Key Decisions for Investors

  • Event‑driven long Elkem (ELK.OL): buy post‑EGM approval with a 6–12 month horizon. Size to 2–4% NAV, target 20–35% upside driven by float reduction + potential buyback; protect with a 6–12 month 10–15% OTM put (or 5–8% notional hedge) to cap downside to ~12–15% if the deal is reversed or regulators impose conditions.

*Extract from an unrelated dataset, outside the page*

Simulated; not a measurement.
{"formula": "CaV4O6", "space_group": "P2_1/m", "property": "effective masses", "method": {"name": "r²SCAN+U without spin–orbit coupling or phonons, as the bare bands' conductivity masses, averaged over each edge's carriers at 300 K", "program": "The DFT code and BoltzTraP2 26.3.1"}, "notes": ["A carrier's mass is the harmonic mean over directions.", "The distance to the next band is the least at one k-point, among the states within 0.1 eV of the edge.", "The moments are held in their order, which a real crystal may have lost at 300 K. Another order, even of nearly the same energy, can halve or double a heavy mass.", "Values are capped at 50 mₑ. A heavier mass is only rough, and the interpolation's noise can make it far too light.", "These masses can depend strongly on the U, and with the same U two codes differed by a quarter in one of our tests. Real carriers in such a crystal may hop as small polarons, which are left out.", "The remaining notes are on the crystal's structure and ground state.", "In our tests on oxides, the gap in r²SCAN with a U missed measured ones by 0.5 eV on average, and was about as often too wide as too narrow.", "r²SCAN+U can choose the wrong magnetic order, or give one to a crystal that really has none.", "With a U, an order of the d orbitals can distort a crystal far more than it really does."], "caution": "Some of these results are doubtful; see the notes after them.", "values": {"electron_mass_mₑ": 3.0, "electron_masses_by_direction_mₑ": {"at 26° from c": 1.6, "along b": 2.7, "at 26° from the normal to the bc plane": "over 50"}, "electron_density_of_states_mass_mₑ": 4.2, "effective_density_of_conduction_states_at_300_K_per_cm3": 2.2e+20, "distance_to_the_next_conduction_band_of_its_spin_eV": 0.0, "hole_mass_mₑ": 4.7, "hole_masses_by_direction_mₑ": {"along b": 2.6, "at 26° from c": 4.2, "at 26° from the normal to the bc plane": "over 50"}, "hole_density_of_states_mass_mₑ": 7.2, "effective_density_of_valence_states_at_300_K_per_cm3": 4.9e+20, "distance_to_the_next_valence_band_of_its_spin_eV": 0.0}, "structure": {"cell": {"a": 3.039, "b": 15.339, "c": 5.14, "beta": 106.02}, "sites": [["Ca", "2e", 0.1485, 0.25, 0.3141], ["V", "4f", 0.0978, 0.6344, 0.1856], ["V", "4f", 0.3774, 0.5425, 0.7165], ["O", "2a", 0, 0, 0], ["O", "2e", 0.8133, 0.25, 0.6637], ["O", "4f", 0.2633, 0.0825, 0.5481], ["O", "4f", 0.4629, 0.6551, 0.9112]], "relaxed_in": "r²SCAN+U (U = 1 eV on V)", "starting_structure": "a calculated one from the Materials Project"}, "ground_state": {"method": "r²SCAN+U", "program": "dft", "energy_above_hull_meV_per_atom": 17, "magnetic_order": "antiferromagnetic"}, "notes_on_the_results": {"notes": ["Electrons: 1.65 mₑ at 26° from c, 2.68 along b and 74 at 26° from the normal to the bc plane, with a harmonic mean of 3.02. Their density-of-states mass, with all bands and valleys, is 4.24 mₑ. At the edge's own wavevector, the next band of its spin lies 0.13 eV higher. Among the states within 0.1 eV of the edge, that vertical distance falls to zero.", "Holes: 2.58 mₑ along b, 4.19 at 26° from c and 170 at 26° from the normal to the bc plane, with a harmonic mean of 4.74. Their density-of-states mass, with all bands and valleys, is 7.21 mₑ. At the edge's own wavevector, the next band of its spin lies 0.16 eV lower. Among the states within 0.1 eV of the edge, that vertical distance falls to zero.", "The gap of these bands, 0.11 eV, is well under HSE06's, 0.50, but HSE06 can overstate the gaps of such compounds, so either may be the nearer.", "The real crystal may be a metal, without these band edges.", "The magnetic cell is twice as large as the crystal's primitive cell. That folds the bands, so the next band can be the same one, brought from another wavevector.", "The remaining notes are on the crystal's structure and ground state.", "The crystal's relaxation began in space group Cmcm with 22 atoms in the primitive cell, and didn't keep that symmetry."], "on_the_method": {"known_error": "We have no test on magnets or on bands as narrow as its electrons' and holes', whose masses depend strongly on the functional and the U, and whose real carriers often hop as small polarons."}}, "run_times": {"this_property": ["r²SCAN+U single point with band energies, 7 runs (44 atoms, 84 k-points, spin-polarised): from 23 s (bands at 1 k-point) to 4.3 min (bands at 257 k-points) on 16 vCPUs (AMD EPYC), summing to 18 min.", "BoltzTraP2, band interpolation and Boltzmann transport (44 atoms, 16 bands, 589 irreducible k-points): 15 s on 4 vCPUs (AMD EPYC).", "Together these used 4.8 vCPU-hours."]}}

  • Pair trade — long ELK.OL / short WCH.DE (Wacker Chemie): 1:1 notional for 6–18 months. Rationale: Elkem benefits from simplification and capital returns while Wacker is more exposed to near‑term price competition from Bluestar’s China scale. Target asymmetric payoff ~2:1 if re‑rating + margin pressure materialize; cut pair if silicones spot spreads tighten more than 15% and both names move together.
  • Credit arb watchlist: be ready to buy Elkem senior paper if spreads widen >100bp on deal uncertainty (target capture 5–8% YTM over 1–3 years). Deployment conditional on clear balance‑sheet read and covenant terms; downside is limited if buyback/redeem expectations persist but wideners create attractive yield cushion.
  • Catalyst hedge: enter a small (~0.5–1% NAV) long‑gamma/options position that benefits from approval headlines (near‑dated calls on ELK.OL around EGM) while capping drawdown — removes political/EGM headline risk and monetizes probable short‑term volatility spikes.